From that epiphany moment, Jenkins went on to get his bachelor's degree in secondary education in 2007 and is now an English teacher at Franklin Community High School. This month, he was named the 2024 Indiana Teacher of the Year.

After a couple weeks of letting the shock of being named Teacher of the Year sink in, Jenkins is now embracing the honor.

“I get to be the ambassador for public education for the state and get to share all the experience of being a public school teacher in Indiana: the good, bad, and the ugly, and really get to advocate for a new generation of teachers and for the ones who have chosen to stay,” he said. “It’s not about me being the best teacher. It’s just that I get to represent all teachers. I get to be the advocate and the ambassador. It's not about being the best, it’s about sharing what’s great about education.”

I feel like teachers, we’re harder on ourselves when things don't go according to plan. The reality is that those failures early on are going to make you a better teacher later. When that lesson plan inevitably crashes and burns, you’re going to push forward and be flexible.

Eric Jenkins

His own journey to a high school English classroom took him from a fellowship in Chicago to a year of teaching in Nigeria, then back to the United States where he lived and taught in Alabama, and then switched being a teacher for becoming a student himself by earning his master’s degree in upstate New York before settling back in Indiana with his family.
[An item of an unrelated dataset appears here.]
# Predictions of a model fitted to DFT for known or invented materials (not first-principles results)

Calculations on hexagonal Ti4SiAl [No. 194] with ML-DFT (r2SCAN) yield a T_Debye of 583 K. Calculations on monoclinic VNbLaBaO6 [No. 12] with ML-r2SCAN+U yield a T_Debye of 503 K. Calculations on orthorhombic Sn3Sr4O10 [No. 61] with ML-DFT (r2SCAN) yield a T_Debye of 473 K. Calculations on rhombohedral CaSrNI [No. 160] with ML-DFT (r2SCAN) yield a T_Debye of 293 K. With ML-DFT (r2SCAN), we obtain for orthorhombic Th7ZnCl12 [No. 38] a T_Debye of 176 K. Calculations on orthorhombic AsCuPdSe3 [No. 19] with ML-DFT (r2SCAN) yield a T_Debye of 223 K. With ML-DFT (r2SCAN), we obtain for tetragonal Au5Mg4Sr [No. 123] a T_Debye of 209 K. With ML-DFT (r2SCAN), we obtain for hexagonal Sn3Zn2Ca [No. 191] a T_Debye of 149 K. Calculations on tetragonal Pt6TaY [No. 123] with ML-DFT (r2SCAN) yield a T_Debye of 309 K. Calculations on monoclinic GdFeF5 [No. 14] with ML-r2SCAN+U yield a T_Debye of 331 K. With ML-r2SCAN+rVV10, we obtain for triclinic C7H5Br2NO [No. 2] a T_Debye of 245 K. Calculations on trigonal Si2NbO6 [No. 162] with ML-r2SCAN+U yield a T_Debye of 878 K. With ML-r2SCAN+rVV10, we obtain for BaCu6Bi2Pt10Rh [P4/nmm] a T_Debye of 230 K. With ML-DFT (r2SCAN), we obtain for orthorhombic CoF3 [No. 63] a T_Debye of 420 K. Calculations on cubic ZnPtPdTi [No. 216] with ML-DFT (r2SCAN) yield a T_Debye of 222 K. Calculations on hexagonal RhTaP [No. 189] with ML-DFT (r2SCAN) yield a T_Debye of 375 K. With ML-DFT (r2SCAN), we obtain for rhombohedral ZrSc4N2 [No. 166] a T_Debye of 435 K. With ML-r2SCAN+rVV10, we obtain for EuHg2As2 [P-3m1] a T_Debye of 185 K. Calculations on tetragonal CuNiAgSc [No. 119] with ML-DFT (r2SCAN) yield a T_Debye of 319 K. Calculations on monoclinic BeRaSiO4 [No. 8] with ML-DFT (r2SCAN) yield a T_Debye of 384 K. With ML-DFT (r2SCAN), we obtain for BaCu10As4 [C2/m] a T_Debye of 276 K. With ML-DFT (r2SCAN), we obtain for monoclinic CdKC3O6 [No. 15] a T_Debye of 298 K. With ML-r2SCAN+rVV10, we obtain for CaSrZnAsP [Cmc21] a T_Debye of 328 K. Calculations on Sr3GaNiN [P-6m2] with ML-r2SCAN+rVV10 yield a T_Debye of 211 K. Calculations on tetragonal RuY5 [No. 123] with ML-DFT (r2SCAN) yield a T_Debye of 254 K. With ML-DFT (r2SCAN), we obtain for VTaPt4 [Cmmm] a T_Debye of 314 K. With ML-DFT (r2SCAN), we obtain for tetragonal Mg5ZrCa4 [No. 123] a T_Debye of 319 K. With ML-r2SCAN+rVV10, we obtain for triclinic Sn4Ti5Ta2Mg5 [No. 1] a T_Debye of 326 K. With ML-r2SCAN+U, we obtain for monoclinic Sc2NiO5 [No. 11] a T_Debye of 651 K. Calculations on Ba2CoNb2O8 [P-1] with ML-r2SCAN+U yield a T_Debye of 368 K. With ML-DFT (r2SCAN), we obtain for monoclinic Bi3Au4Pd2 [No. 12] a T_Debye of 133 K. Calculations on Tb3Al5 [Cmcm] with ML-DFT (r2SCAN) yield a T_Debye of 285 K.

Originally, Jenkins chose secondary education because he had so many great high school teachers and wanted to be like those people and have that same impact at that stage in students' lives. But he also sees his own experiences through his students.
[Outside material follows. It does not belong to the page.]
ML-r2SCAN+rVV10 gives I4/mmm WSi2(110) on F-43m BeTe(110) (remark: this method failed a lab check) a work of separation (WoS) of 1.08 J m-2.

Fm-3m NaF(100) on P4mm BaTiO3(110) by ML-r²SCAN+rVV10 with HSE06 band edges -> CBO (film relative to the substrate) 2.9 eV
rhombohedral BiScAl2O6 (R3) by ML-r2SCAN meta-GGA -> ab-plane effective electron mass 1.0 m_0
orthorhombic Lu3B5O12 (Pmna), vanadium at the Lu position, at the allowed chemical potentials that minimize its formation energy by ML-r²SCAN with HSE06 band edges (remark: further charges may be stable) -> formation energy at the VBM for charge state -1 5.4 eV
monoclinic VGdS5 (P21/m) by ML-r²SCAN+rVV10 -> F_vib including zero-point energy at 50 K 42 meV atom⁻¹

Eric Jenkins teaching in his classroom
Eric Jenkins teaching in his classroom

“They’re at such a turning point in their lives. A lot of them are like me, (saying) ‘I have no idea (what I want to do),’ and I tell them that’s ok.”

In his classroom, Jenkins emphasizes play and creativity - and tries to eliminate distractions and encourage openness and freedom when it comes to writing and reading. When asked about what he’d advise future teachers, his message: it’s ok to fail.

“A lot of times in that first year of teaching we’re so afraid of saying the wrong thing, doing the wrong thing. Embracing that freedom to fail is really important,” Jenkins said. “I feel like teachers, we’re harder on ourselves when things don't go according to plan. The reality is that those failures early on are going to make you a better teacher later. When that lesson plan inevitably crashes and burns, you’re going to push forward and be flexible.”

“What’s helped me embrace that idea is ultimately, it’s not about the content but it’s about how we make our students feel after they’ve left our classroom. They’re going to remember how we made them feel. We get to be that person that was that encouragement and shining light for a student. You are that person that makes them feel seen and heard,” he added.